Some Christians are fond of saying that Christianity has nothing to say about this form of government or that one. “The church is the church, and we can function equally well under any political order.” This is radically false, because all notions of unlimited human government are essentially idolatrous. They all, by design, will set up some version of Nebuchadnezzar’s statue, and they all summon the musicians to play so that we might all know when to bow down. And when, by act of Congress, they make the statue bigger, or decree that the musicians play louder and longer, some Christians circulate in the crowd, handing out copies of Romans 13, edited and redacted, and they accuse the people who are still standing up of advocating for Christian nationalism.
To which the reply should be, “Well, I am against pagan nationalism, so yeah, you got me.”
Every Christian refusal to bow down is simultaneously a religious act of devotion to Jehovah and a political act of defiance. It all goes back to the Council of Chalcedon. Because the church at that time confessed that the union between the divine and human was found in the Lord Jesus Christ, and nowhere else, this closed off every attempt to arrange for the apotheosis of the State, the Dear Leader, the Voice of the People, or the Right Side of History. Christian political theory demands that all human governments be bounded, limited, constrained, defined, circumscribed, checked. Why? Because God is God and man is not. God is good and man is not.

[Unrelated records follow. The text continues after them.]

Properties predicted by machine learning for real and hypothetical materials (not simulated directly):

When the junction between Ge and GaP$_{1-x}$Sb$_x$ (x = 0.5), coherently strained to (001)-oriented GaAs is calculated with ML-HSE06 + SOC (remark: this method failed a lab check), the CBO (second layer relative to the first layer) is 0.28 eV. When glassy 84SiO$_2$–16ZrO$_2$ (mol%) is calculated with ML-r2SCAN (remark: a learned potential made the glass), the ε(0) is 5.02.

crystal	space group	system	method	remark	result
1L-Sb2Te3 supported on As(0001)	-	-	ML-r2SCAN+rVV10 with HSE06 band edges	this method failed a lab check	electron barrier -0.11 eV
Mg2Hf3O8	P63mc	Mg and Hf on each other's sites, charge: 0	ML-DFT (r2SCAN)	-	energy to exchange two nearby atoms 0.44 eV
ordered Si2.5Ge2.5Ni6(110) surface	Pnnm, #58	-	ML-DFT (r2SCAN)	-	surface energy 1.53 J/m²
LaBBr2O8	R-3m, #166	-	ML-r2SCAN+rVV10	-	shear modulus 22.0 GPa
FeCo(110)/Ca(100), coincidence cell 2	-	-	ML-r2SCAN+rVV10	this method failed a lab check	work of separation 2.09 J/m²
amorphous silicon boron lithium oxide (Si0.63B0.29Li0.08O1.735)	-	-	ML-r2SCAN+rVV10	a learned potential made the glass	density 2.13 g/cm³
PrH2Br	R-3m, #166	-	ML-hybrid DFT (HSE06)	4f levels left out	predicted band gap 2.90 eV
α-zirconium diantimonide(011) surface	-	-	ML-r2SCAN+rVV10	-	surface energy 1.03 J/m²
TiTa2W	Fm-3m, #225	-	ML-DFT (r2SCAN)	-	plasma frequency 6.34 eV
Sb3Ti/a-SiO2 gate stack	-	-	ML-DFT (r2SCAN)	a learned potential made the glass	unrelaxed work of separation 0.08 J/m²
Ta-Ni-Ga metallic glass (41 at.% Ni and 15 at.% Ga, balance Ta)	-	-	ML-DFT (r2SCAN)	a learned potential made the glass; the modulus is about 15% above a fully relaxed glass's	Young's modulus 142 GPa
MnNiF4(100) surface	Pmc21, #26	-	ML-r2SCAN+rVV10	-	ionization energy 6.06 eV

Q: What does ML-HSE06 hybrid DFT give for an Al-for-Zn substitution (Al_Zn) in Ca5O6Zn in C2/m, monoclinic (remark: further charges may be stable)?
A: The transition level above valence band (+1/0) is 4.58 eV.

Task: estimate the ML-HSE06 hybrid DFT result for a F-for-Se substitution (F_Se) in AlGaSe5Sr2 in Cmc2_1, orthorhombic (remark: further charges may be stable).
Answer: transition level above valence band (+1/0) 2.22 eV

Task: estimate the ML-r2SCAN with HSE06 band edges result for a N-for-O substitution (N_O) in Bi4O7 in P-1, triclinic (remark: further charges may be stable).
Answer: transition level above valence band (+1/0) 0.79 eV

Q: What does ML-DD-RSH-CAM give for an I-for-Se substitution (I_Se) in Al2Se5 in C2/m, monoclinic (remark: further charges may be stable)?
A: The transition level above valence band (+1/0) is 1.55 eV.

Q: What does ML-HSE06 hybrid DFT give for Si on Mg's site in Mg2Si2As3P in C2 (remark: further charges may be stable)?
A: The transition level above valence band (+1/0) is 1.40 eV.

Q: What does ML-HSE06 hybrid DFT give for the O self-interstitial (O_i) in Hf7O16Pb in P-1, triclinic (remark: further charges may be stable)?
A: The transition level above valence band (+1/0) is 0.98 eV.

Q: What does ML-r2SCAN+rVV10 with HSE06 band edges give for interstitial As in K2In2As3 in C2/m (remark: further charges may be stable)?
A: The transition level above valence band (+1/0) is 0.34 eV.

Task: estimate the ML-HSE06 hybrid DFT result for a Si antisite on the N site (Si_N) in N2SiSr in Pmma, orthorhombic (remark: further charges may be stable).
Answer: transition level above valence band (+1/0) 1.19 eV

Q: What does ML-r2SCAN with HSE06 band edges give for N on O's site in Ba4PtTi2O10 in Cmce (remark: further charges may be stable)?
A: The transition level above valence band (+1/0) is 1.04 eV.

Task: estimate the ML-r2SCAN with HSE06 band edges result for Ta on Zr's site in ZrO2 in Pbca (remark: further charges may be stable).
Answer: transition level above valence band (+1/0) 4.57 eV

Task: estimate the ML-HSE06 hybrid DFT result for Nb on Bi's site in BiNbO4 in I41/a (remark: further charges may be stable).
Answer: transition level above valence band (+1/0) 3.15 eV

Q: What does ML-HSE06 hybrid DFT give for a Pm-for-Mg substitution (Pm_Mg) in MgSe2Zn in Pna2_1, orthorhombic (remark: further charges may be stable; 4f levels left out)?
A: The transition level above valence band (+1/0) is 2.99 eV.

Task: estimate the ML-DD-RSH-CAM result for Si on Al's site in Ca3Al2N4 in C2/c (remark: further charges may be stable).
Answer: transition level above valence band (+1/0) 4.25 eV

Q: What does ML-r2SCAN+rVV10 with HSE06 band edges give for a Zr-for-La substitution (Zr_La) in Bi4Cu3La3 in I-43d, cubic (remark: further charges may be stable)?
A: The transition level above valence band (+1/0) is 0.51 eV.

Q: What does ML-r2SCAN+rVV10 with HSE06 band edges give for a W-for-Nb substitution (W_Nb) in Cu6NbTe8V in P-42m, tetragonal (remark: further charges may be stable)?
A: The transition level above valence band (+1/0) is 0.95 eV.

Q: What does ML-r2SCAN with HSE06 band edges give for a B atom occupying a Cu lattice site in La3CuGeS7 in P63, No. 173 (remark: further charges may be stable)?
A: The transition level above valence band (+1/0) is 1.81 eV.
Al$_{12}$Cu$_7$Ca$_2$ [P1] by ML-r²SCAN -> elastic constant (C11) 171 GPa
As$_3$IrS$_6$ [P2$_1$/m] by ML-r2SCAN+rVV10 -> Young's modulus 47.6 GPa
CuSc$_6$Sb$_2$TeO$_{18}$ [Pma2] by ML-r²SCAN -> vibrational free energy (1000 K) -186 meV/atom
SrRhAs2 [Cmcm] by ML-r²SCAN -> interband ε2 (3 eV) 8.0
Ru (0001) on SrF$_2$ (111) by ML-r2SCAN+rVV10 (remark: this method failed a lab check) -> contact angle 146 degrees
InIr$_2$Ta$_2$As [P$\bar{4}$m2] by ML-r2SCAN shifted to the HSE06 gap -> birefringence at 589 nm 0.045
Bi$_7$SnIn$_7$Ca$_3$Te$_{25}$ [P$\bar{1}$] by ML-r2SCAN+rVV10 shifted to the HSE06 gap -> predicted onset above band gap 0.275 eV
AgCdInPo3 [Cm] by ML-r2SCAN+rVV10 -> density 7.18 g/cm³
MoTiGe3 [P63/mmc] by ML-r²SCAN -> reflectance (450 nm) 51.4 %
Ga$_3$Rh$_4$NiCa$_2$ [P$\bar{4}$m2] by ML-r²SCAN -> resistivity times mean free path 22.8 ×10⁻¹⁶ Ω m²
Pb$_2$AuPd$_5$ [Pmma] by ML-r²SCAN -> least unscreened plasma energy over polarisations 3.24 eV
strontium orthoplumbate [I4/mmm], O$_\text{i}$, defect formation energy minimized over growth conditions by ML-r2SCAN with HSE06 band edges (remark: further charges may be stable) -> formation energy with Fermi level at valence band top (charge -1) 3.66 eV
Y3Sc2InGa [Fmm2] by ML-r²SCAN -> interband ε2 (2 eV) 16.5
Mn$_4$Bi$_3$NdO$_{12}$ [Pm] by ML-r2SCAN+U (remark: 4f moments left out) -> magnon bandwidth 82 meV
SrGaCu4 [Pca21] by ML-r²SCAN -> lowest plasmon 11.8 eV
Cmc21 WP2(010) on R-3m As(0001) by ML-r2SCAN+rVV10 -> contact potential 0.64 eV
Os$_3$Co [Pm$\bar{3}$m] by ML-r²SCAN -> states at Fermi level 0.79 per eV per atom
AuBaP [P6$_3$/mmc], (10$\bar{1}$2) facet by ML-r²SCAN -> tensile surface stress averaged over directions 0.17 N/m
Al$_3$NiZr$_2$ [P$\bar{1}$] by ML-r²SCAN -> colour CIELAB (L*) 76.0
Au (001) on NiSi (011) by ML-r2SCAN+rVV10 (remark: this method failed a lab check) -> work of adhesion (at most twice the metal's surface energy) 2.70 J/m²
Al$_2$Ce$_3$SrSi$_4$ [Cmmm] by ML-r²SCAN -> longitudinal sound speed 5.23 km/s
Sc2RuRh3 [P63/mmc] by ML-r²SCAN -> Young's modulus 172 GPa
Ga$_5$Ca$_2$AsSe$_9$ [F222] by ML-r²SCAN -> elastic constant (C11) 73 GPa
HfLi$_2$Sc$_2$ [I4/mmm] by ML-r²SCAN -> reflectance (550 nm) 58.7 %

# ML estimates for known or invented materials (not calculations)

formula & symmetry & system & method & lattice thermal conductivity without isotope scattering [W/(m K)] \\
\hline
BiOCl & Pnma & at 300 K & ML-r²SCAN+rVV10 & 2.8 \\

Q: What does ML-r²SCAN give for the (10-11) surface of Pd3V13C14 (R32)?
A: The specific surface energy is 1.94 J/m².

Q: What does ML-r²SCAN give for the (110) surface of Sr3ZnTe4 (Pmn21)?
A: The specific surface energy is 0.31 J/m².

Task: estimate the ML-r²SCAN result for Ni$_2$Pt$_8$Ge (100) (C2/m, #12).
Answer: specific surface energy 1.67 J/m²

Task: estimate the ML-r²SCAN+rVV10 result for the (101) facet of Tl₂ThI₆ (#15).
Answer: specific surface energy 0.18 J/m²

body-centered cubic zinc, isolated Pt solute atom | ML-r²SCAN | E_sol relative to the pure solute element: -1.15 eV
Bi0.62Ti0.22W0.11Ge0.05O1.8 glass | ML-r2SCAN with HSE06's shift (remark: a learned potential made the glass; this method failed a lab check) | predicted Tauc-plot optical bandgap: 3.56 eV
Rh2PtTc (space group P4/mmm), (001) surface | ML-r²SCAN | vacuum work function: 5.02 eV
junction between In0.8125Ga0.1875As0.9375P0.0625 and InP, (001) orientation, at the in-plane lattice constant of In0.8125Al0.1875P | ML-HSE06+SOC (remark: this method failed a lab check) | conduction-band edge of InP above that of In0.8125Ga0.1875As0.9375P0.0625: 0.40 eV
Ca3Ag2Pd9 (space group Pmmn), (0 2 1) face | ML-r²SCAN | γ_surf: 1.22 J/m2
hexagonal Hf5Si3 (10-10)/tetragonal Mo2N (001) interface | ML-r2SCAN+rVV10 (remark: this method failed a lab check) | ideal work of separation: 4.12 J/m2
BeO (beryllium oxide) (space group P42/mnm), N_O | ML-r2SCAN with HSE06 band edges (remark: further charges may be stable) | ε(-1/0) − Ev: 3.05 eV
Li2O2 (lithium peroxide) (space group P-62m), N_O | ML-HSE (remark: further charges may be stable) | ε(0/+1) − Ev: 1.02 eV
Ag2ZnTiS4 (space group I-4), (1 1 0) face | ML-r²SCAN | γ_surf: 0.50 J/m2
Ag3Co12Mg (space group P4/mmm) | ML-r²SCAN | predicted VBM–CBM gap: 0.00 eV
Sb (0001) on top of Sr-ended SrHfO3 (101) (orthorhombic perovskite structure) | ML-r2SCAN+rVV10 with HSE06 band edges | n-type Schottky barrier height: 3.75 eV
rhombohedral RbErS2 (10-14) deposited on cubic Cu3VSe4 (110) | ML-r2SCAN+rVV10 with HSE06 band edges (remark: 4f levels left out) | valence-band edge of RbErS2 above that of Cu3VSe4: -0.87 eV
monoclinic Be<sub>2</sub>N<sub>4</sub>SiSn (P2<sub>1</sub>/c, no. 14), indium replacing tin; ML-HSE06 (remark: further charges may be stable); (+/0) charge transition level above the VBM 0.11 eV
HfB<sub>2</sub> deposited on CdZnTe<sub>2</sub>(001); ML-r²SCAN with HSE06 band edges (remark: this method failed a lab check); Φ<sub>Bn</sub> 0.70 eV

Neural-network predictions for possibly hypothetical materials (not first-principles results).

According to ML-DFT (r2SCAN), the (110) surface of Li2MgGa in #215 has a WF of 3.72 eV.
At the ML-DFT (r2SCAN) level, MgHgSeS in #160 shows a G-modulus of 16.6 GPa.
At the ML-r²SCAN+rVV10 with HSE06 band edges level, Ca2SnO4(111)/Bi2GeO5(110) shows a valence band lineup (Ca2SnO4 measured from Bi2GeO5) of -0.39 eV.
According to ML-RPBE, the (201) surface of Er2MgCu2 in #127 has a RPBE adsorption energy of O of -2.77 eV.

ML-r²SCAN gives Li2H2Br3F (space group Fmm2) an effective hole mass of 1.6 m0. ML-r²SCAN+D3 gives non-crystalline GaGeSiTe (atomic ratio Ga:Ge:Si:Te = 5:23:18:54) (remark: a learned potential made the glass) an estimated bandgap without tail states of 1.1 eV. ML-r²SCAN gives the Al2O3/largely disordered La interface (remark: a learned potential made the glass; this method failed a lab check) an eWF of 3.4 eV. ML-r²SCAN gives SnCa5Si2O8I4 (space group P1) a CBM effective mass of 1.7 m0. ML-r²SCAN+rVV10 gives amorphous Sb81Sn16Si3 oxide (remark: a learned potential made the glass) a Young modulus of 82 GPa. ML-r²SCAN gives non-crystalline AlCoN (atomic ratio Al:Co:N = 76:6:18) (remark: a learned potential made the glass; the modulus is about 15% above a fully relaxed glass's) a Young modulus of 123 GPa. an ML model of a dielectric-dependent hybrid + spin-orbit coupling gives β-AlGaO3/β-Al0.25In0.25Ga1.5O3, (−201) orientation, at the in-plane lattice constant of β-Al0.75Ga1.25O3 (remark: this method failed a lab check) an electron barrier from the first layer into the second layer of -0.8 eV. ML-r²SCAN predicts that Sn6SiO8 (space group P63mc) has an effective hole mass of 2.4 m0. ML-HSE06 + spin-orbit coupling predicts that InSb/In0.5Al0.125Ga0.375Sb, (001) orientation, at the in-plane lattice constant of GaSb (remark: this method failed a lab check) has a hole barrier from the first layer into the second layer of 0.2 eV. ML-r²SCAN predicts that Cu2RhGe (space group Fm-3m) has an average linear thermal expansion coefficient at 300 K of 17 ppm/°C. ML-r²SCAN+rVV10 gives Mo3VTe8 (space group P-6m2) an ω_p of 0.9 eV. ML-r²SCAN predicts that Pd3Ir2Ni2Cu2 (space group C2/m) has an ω_p of 3.9 eV. ML-r²SCAN, from the Fermi surface gives Ru4HfGe2 (space group P42/mnm) a ⟨ħω_p⟩ of 3.2 eV. ML-r²SCAN predicts that Mo5NbTa2 (space group I4/mmm) has an E_f of -0.1 eV per atom. ML-r²SCAN with HSE06's shift predicts that non-crystalline Zr17.6Ti13.1Ba3.8O65.4 (remark: a learned potential made the glass; this method failed a lab check) has an estimated Tauc gap of 4.4 eV. ML-HSE06 + spin-orbit coupling predicts that In0.0625Ga0.9375As0.6875P0.3125/In0.1875Al0.3125Ga0.5P, (001) orientation, at the in-plane lattice constant of AlAs (remark: this method failed a lab check) has an electron barrier from the first layer into the second layer of 0.0 eV.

Approximate values from a learned model:

ML-r²SCAN and r²SCAN+rVV10 predicts that Co2OS7W2 in P2 has an electronic polarizability α_e of 42.7 Å³ per formula unit.
ML-hybrid DFT (HSE06) gives BiGd3I4O4 in Amm2 an electronic polarizability α_e of 38.9 Å³ per formula unit.
ML-hybrid DFT (HSE06) predicts that BO8SmTi2 in P-1 has an electronic polarizability α_e of 16.0 Å³ per formula unit.
ML-hybrid DFT (HSE06) predicts that Mg(AlF4)2 in C2/m has an electronic polarizability α_e of 6.8 Å³ per formula unit.
ML-DFT (r2SCAN) gives Ba3N8O6V6 in P-3 an electronic polarizability α_e of 47.4 Å³ per formula unit.
ML-DFT (r2SCAN) predicts that As2O10Pb2SnSr in C2/c has an electronic polarizability α_e of 28.2 Å³ per formula unit.
ML-hybrid DFT (HSE06) predicts that BaGa4S10SrZn2 in Cm has an electronic polarizability α_e of 52.4 Å³ per formula unit.
ML-hybrid DFT (HSE06) predicts that Hf3O7P4Ra2S16Ti2 in C2/c has an electronic polarizability α_e of 77 Å³ per formula unit.
ML-DFT (r2SCAN) gives BaO14P4Rh2 in P-1 an electronic polarizability α_e of 28.7 Å³ per formula unit.
ML-hybrid DFT (HSE06) predicts that F2In2N2O8Sr in P212121 has an electronic polarizability α_e of 16.0 Å³ per formula unit.
ML-hybrid DFT (HSE06) gives F6O9Si2TiY4 in Cmcm an electronic polarizability α_e of 25.6 Å³ per formula unit.
ML-hybrid DFT (HSE06) gives actinium chloride (AcCl3) in P-3c1 an electronic polarizability α_e of 11.5 Å³ per formula unit.
ML-r²SCAN+rVV10 and HSE06 gives Cl5Cs2ORh in Cmcm an electronic polarizability α_e of 25.3 Å³ per formula unit.
ML-r²SCAN and HSE06 gives gadolinium erbium tin oxide (GdErSn2O7) in P1 an electronic polarizability α_e of 16.9 Å³ per formula unit.
ML-r²SCAN and HSE06 gives Gd2Ge2O7 in P41212 an electronic polarizability α_e of 16.0 Å³ per formula unit.
ML-DFT (r2SCAN) predicts that K4Hf5O12 in P-3m1 has an electronic polarizability α_e of 34.7 Å³ per formula unit.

Estimates, from a fitted model

Each compound, then its ML-estimated fundamental band gap [eV]
Pb2PdS6 0.9
Ca4Sb3 0.9
Mg0.05O8Rb3Ta0.95 4.4
Cu0.22GaBiSe3 1.1
Ru0.4Nb0.6S1.92 0.9
Na3BaCu7O6 2.3
Lu0.62Pr0.38VO4 3.5
monoclinic FeZn2WO6 (C2/m) 2.0
BaZrS0.9Se2.1 1.4
Cd4Si2I3 2.2
InCrAg0.85Cu0.15S3.5 1.5
Cd3AgAsS6 2.1
Cs2Si3HgSe8 2.4
GdTl3TeSe2 0.9
Sn4SeBr6 2.5
In0.35Ga0.65As 1.0
BiSeBr0.94Cl0.06 1.5
Nd9Lu3Mo2Se22 0.9
RbZnP 1.7
Al0.6Bi1.4Te3 0.33
Cs5Mn5Se12 1.2
Sn0.08Te0.06Pb0.94Se0.92 0.16
Zr2Mn3Pb6Cl6O10 2.7
rhombohedral La2O2.15Te0.85 (R-3m) 2.8
Ca3S0.02W0.98O5I2 (Pnma) 3.4
CuSb0.85Bi0.15S2 1.3
C4H19Na19Cd7N4O19 3.3
ZnHg3(OCl2)2 2.8
Cd0.26Hg0.74Te 0.13
Cu0.7Li0.3Pt2S4 0.64
Sr4ZnTe2S7 2.1
hexagonal Sr0.9Ba0.1AgAs (P6_3/mmc) 0.67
{"formula": "CaF₂(110) [Fm3̄m]/Cu(110) [Fm3̄m] interface, lattice match 4", "xc": "ML-r2SCAN+rVV10", "remark": "this method failed a lab check", "work per unit area to separate the interface into two free surfaces [J m-2]": 0.84}
{"formula": "ZnO–Ga₂O₃–HfO₂ glass (48.2 mol% ZnO, 17.6 mol% Ga₂O₃, 34.1 mol% HfO₂)", "xc": "ML-DFT (r2SCAN)", "remark": "a learned potential made the glass", "εs": 14.6}
{"formula": "amorphous Ge33Sb27Te22S18", "xc": "ML-DFT (r2SCAN)", "remark": "a learned potential made the glass", "εs": 30.9}
{"formula": "Rh₂ZnO₄", "sg": "Fd3̄m", "case": "Sn_Zn center", "xc": "ML-r2SCAN with HSE06 band edges", "remark": "further charges may be stable", "(+1/0) defect level above the top of the valence band [eV]": 2.08}
{"formula": "amorphous Hf83Ta10Ni7 oxide", "xc": "ML-DFT (r2SCAN)", "remark": "a learned potential made the glass", "εs": 19.3}
{"formula": "CaRh4Zn8", "sg": "I4/mmm", "xc": "ML-DFT (r2SCAN)", "compression modulus [GPa]": 124}
{"formula": "Ag₂RuLa₅ (010)", "sg": "Pbam", "xc": "ML-DFT (r2SCAN)", "WF [eV]": 2.75}
{"formula": "Ba(110) on Nb2O5(111) (B-type pentoxide structure)", "xc": "ML-r2SCAN+rVV10 with HSE06 band edges", "Schottky barrier to the conduction band [eV]": 0.24}
{"formula": "La2Th2O7", "sg": "R-3m", "case": "Th migration by the vacancy mechanism, charge: 3, path: the easiest", "xc": "ML-HSE06 on a learned potential's paths", "Em [eV]": 2.83}
{"formula": "bilayer NbFe₂Te₂", "xc": "ML-r2SCAN+rVV10", "remark": "this method failed a lab check", "energy per unit area required to separate the layers [J m-2]": 0.370}
{"formula": "Bi₂CuSe₄ (001)", "sg": "I4̄2m", "xc": "ML-DFT (r2SCAN)", "meta-GGA (r2SCAN) adsorption energy for *H [eV]": -0.07}
{"formula": "In₈Li₄RbK₃I₁₆", "sg": "P2/m", "xc": "ML-r2SCAN+rVV10", "estimated energy gap [eV]": 2.22}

Compound & Functional & Remark & Result \\
\hline
interface of LaAlₓY₁₋ₓO₃ (x = 0.75) with LaₓY₁₋ₓInO₃ (x = 0.5), pseudomorphic on KTaO₃(001) & an ML model of a dielectric-dependent hybrid + spin-orbit coupling & this method failed a lab check & conduction band offset of La₀.₅Y₀.₅InO₃ with respect to LaAl₀.₇₅Y₀.₂₅O₃ -1.23 eV \\
interface of KₓAg₁₋ₓNbO₃ (x = 0.5) with La₀.₅Bi₀.₅Sc₀.₅In₀.₅O₃, pseudomorphic on LaAlO₃(001) & an ML model of a dielectric-dependent hybrid + spin-orbit coupling & this method failed a lab check & conduction band offset of La₀.₅Bi₀.₅Sc₀.₅In₀.₅O₃ with respect to K₀.₅Ag₀.₅NbO₃ 1.87 eV \\
YGaO3/CaTiO3 on SrTiO3(001) & an ML model of a dielectric-dependent hybrid + spin-orbit coupling & this method failed a lab check & conduction band offset of CaTiO₃ with respect to YGaO₃ -1.94 eV \\
interface of NaSbO₃ with SrₓCa₁₋ₓTiO₃ (x = 0.5), pseudomorphic on NdScO₃(001) & an ML model of a dielectric-dependent hybrid + spin-orbit coupling & this method failed a lab check & conduction band offset of Sr₀.₅Ca₀.₅TiO₃ with respect to NaSbO₃ 1.49 eV \\
NaSbO3/CaHf0.5Sn0.5O3 on K0.5Ag0.5NbO3(001) & an ML model of a dielectric-dependent hybrid + spin-orbit coupling & this method failed a lab check & conduction band offset of CaHf₀.₅Sn₀.₅O₃ with respect to NaSbO₃ 3.82 eV \\
interface of KTaO₃ with NaSbO₃, pseudomorphic on GdScO₃(001) & an ML model of a dielectric-dependent hybrid + spin-orbit coupling & this method failed a lab check & conduction band offset of NaSbO₃ with respect to KTaO₃ -1.22 eV \\
interface of β-(InₓGa₁₋ₓ)₂O₃ (x = 0.125) with β-(AlₓGa₁₋ₓ)₂O₃ (x = 0.625), pseudomorphic on β-Ga₂O₃(2̄01) & an ML model of a dielectric-dependent hybrid + spin-orbit coupling & this method failed a lab check & conduction band offset of β-Al₁.₂₅Ga₀.₇₅O₃ with respect to β-In₀.₂₅Ga₁.₇₅O₃ 1.06 eV \\
LaScO3/BiAl0.25Sc0.75O3 on Ba0.5Sr0.5Hf0.25Sn0.75O3(001) & an ML model of a dielectric-dependent hybrid + spin-orbit coupling & this method failed a lab check & conduction band offset of BiAl₀.₂₅Sc₀.₇₅O₃ with respect to LaScO₃ -1.95 eV \\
A fitted model's guesses for known or invented materials.

ML-r2SCAN run on BaMgAgAl2 [Imm2] finished: K_0 = 47.4 GPa
ML-r²SCAN+rVV10 run on Lu₆Os₂Te₃S [C2/m] finished: intraband plasma frequency = 2.12 eV
ML-r²SCAN+rVV10 run on Cs4K3RbO8 [P21] finished: electron effective mass m* = 1.40 m₀
ML-r2SCAN run on a-HfO₂/crystalline TaAlN₂ interface (remark: a learned potential made the glass; this method failed a lab check) finished: effective work function of the metal on the dielectric = 3.94 eV
ML-r2SCAN run on non-crystalline Co-B-La-Al (35 at.% B, 13 at.% La and 13 at.% Al, balance Co) (remark: a learned potential made the glass) finished: formation energy per atom = -0.19 eV/atom
ML-r²SCAN+rVV10 with HSE06 band edges run on NbN(100) [Fm-3m] contact to CaMoO₄(001) [I4₁/a] (remark: this method failed a lab check) finished: E_c − E_F at the interface = 0.39 eV
ML-PBEsol run on Sr2N [R-3m] finished: ρ(300 K) = 11.9 μΩ·cm
ML-r²SCAN+rVV10 with HSE06 band edges run on Sr₂Sn(001) [Pnma] deposited on Lu₂Si₂O₇(010) [C2/m] finished: ΔE_v (Sr₂Sn relative to Lu₂Si₂O₇) = 5.14 eV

formula  space group  case  functional  defect formation enthalpy ΔHf [eV]
tetragonal NaCrN₂  I4̄2d  V_N⁰, N-rich  ML-r²SCAN  1.84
Task: estimate the ML-HSE06 + spin-orbit coupling result for a Si1−xGex (x = 0.59375)/Si1−xGex (x = 0.125) heterostructure on Si(001) (remark: this method failed a lab check).
Answer: conduction band step from Si0.40625Ge0.59375 to Si0.875Ge0.125 -0.17 eV

Task: estimate the ML-HSE06 + spin-orbit coupling result for a ZnxCd1−xTe (x = 0.75)/In0.0625Al0.25Ga0.6875As0.1875Sb0.8125 heterostructure on In0.9375Al0.0625As(001) (remark: this method failed a lab check).
Answer: conduction band step from Zn0.75Cd0.25Te to In0.0625Al0.25Ga0.6875As0.1875Sb0.8125 -0.41 eV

Crystal  Space group  Functional  Splitting of the top two valence bands [eV]
orthorhombic Ba₂BiYO₅  #36  ML-r²SCAN  0.08
monoclinic Te₈H₇BrO₃  #15  ML-r2SCAN+rVV10  0.02
SnTeSe2  P1  ML-r2SCAN+rVV10  0.58
tetragonal KTlUO₄  #107  ML-r²SCAN  0.51
monoclinic Ca(XeF₂)(BF₄)₂  #14  ML-r2SCAN+rVV10  0.00
monoclinic Na₁₀In₆Si₃Mo₄S₂₄  #7  ML-r2SCAN+rVV10  0.01
rhombohedral Ba₅(AsO₄)₃F  #166  ML-r²SCAN  0.00
Sr2Ho(BO3)2Cl  P21/m  ML-r²SCAN  0.02
monoclinic Na₂CaPbCl₆  #12  ML-r2SCAN+rVV10  0.64
triclinic KSrRhCl₆  #2  ML-r2SCAN+rVV10  0.00
triclinic Rb₂SnSe₂S  #2  ML-r2SCAN+rVV10  0.01
Al3SbAs2O12  C2  ML-r²SCAN  0.18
Estimates, from a fitted model

For each compound: ML-estimated ionization energy [eV]; ML-estimated formation energy [eV/atom]; ML-estimated Debye temperature [kelvins]; ML-estimated incompressibility [GPa]
MnNdS<sub>3</sub>, 6.1, -1.7, 309, 76
ZrS<sub>1.41</sub>Se<sub>0.59</sub>, 6.6, -1.7, 254, 38
aluminium monoselenide, 5.9, -1.0, 243, 30
SnAs2H18C6Cl4, 6.9, -0.21, 212, 10
Ba<sub>6</sub>Se<sub>5</sub>S, 4.8, -2.3, 209, 42
Zn<sub>0.77</sub>Sn<sub>1.23</sub>N<sub>2</sub>, 5.8, -0.09, 435, 130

And so this is why faithful Christians are so resistant to the arbitrary dictates coming from our globohomo managers of Trashworld. The living God is immutable and He is good. The laws that He assigns to us are therefore laws that reflect His character, which means that His laws are good, and His laws are fixed and absolute. The moral law is unchanging, and the moral law is good. Why? Because God is in Heaven, and no one can defy His authority.
A failure to see the evil that was resident in the French Revolution from the beginning is nothing other than a failure to see. A failure to see the goodness that was represented by the American Revolution is, again, a failure to see at all. A great many lies have been told about the American Founding in retrospect, trying to make it an honorary member of the parade of humanistic revolutions, but it was in fact, the opposite.
So when we base our laws on our humanistic jitney-deities, what then? All laws reflect the character of the gods who issue them. The humanist gods are not immutable, and they are not good. We are as unstable as water, and because we are a race of sinners, we are not good. We are as unstable as dirty water.
This is why the decrees that issue forth from these lords of the earth are so irrational, confused, and contradictory. “And the king and Haman sat down to drink; but the city Shushan was perplexed” (Esther 3:15b).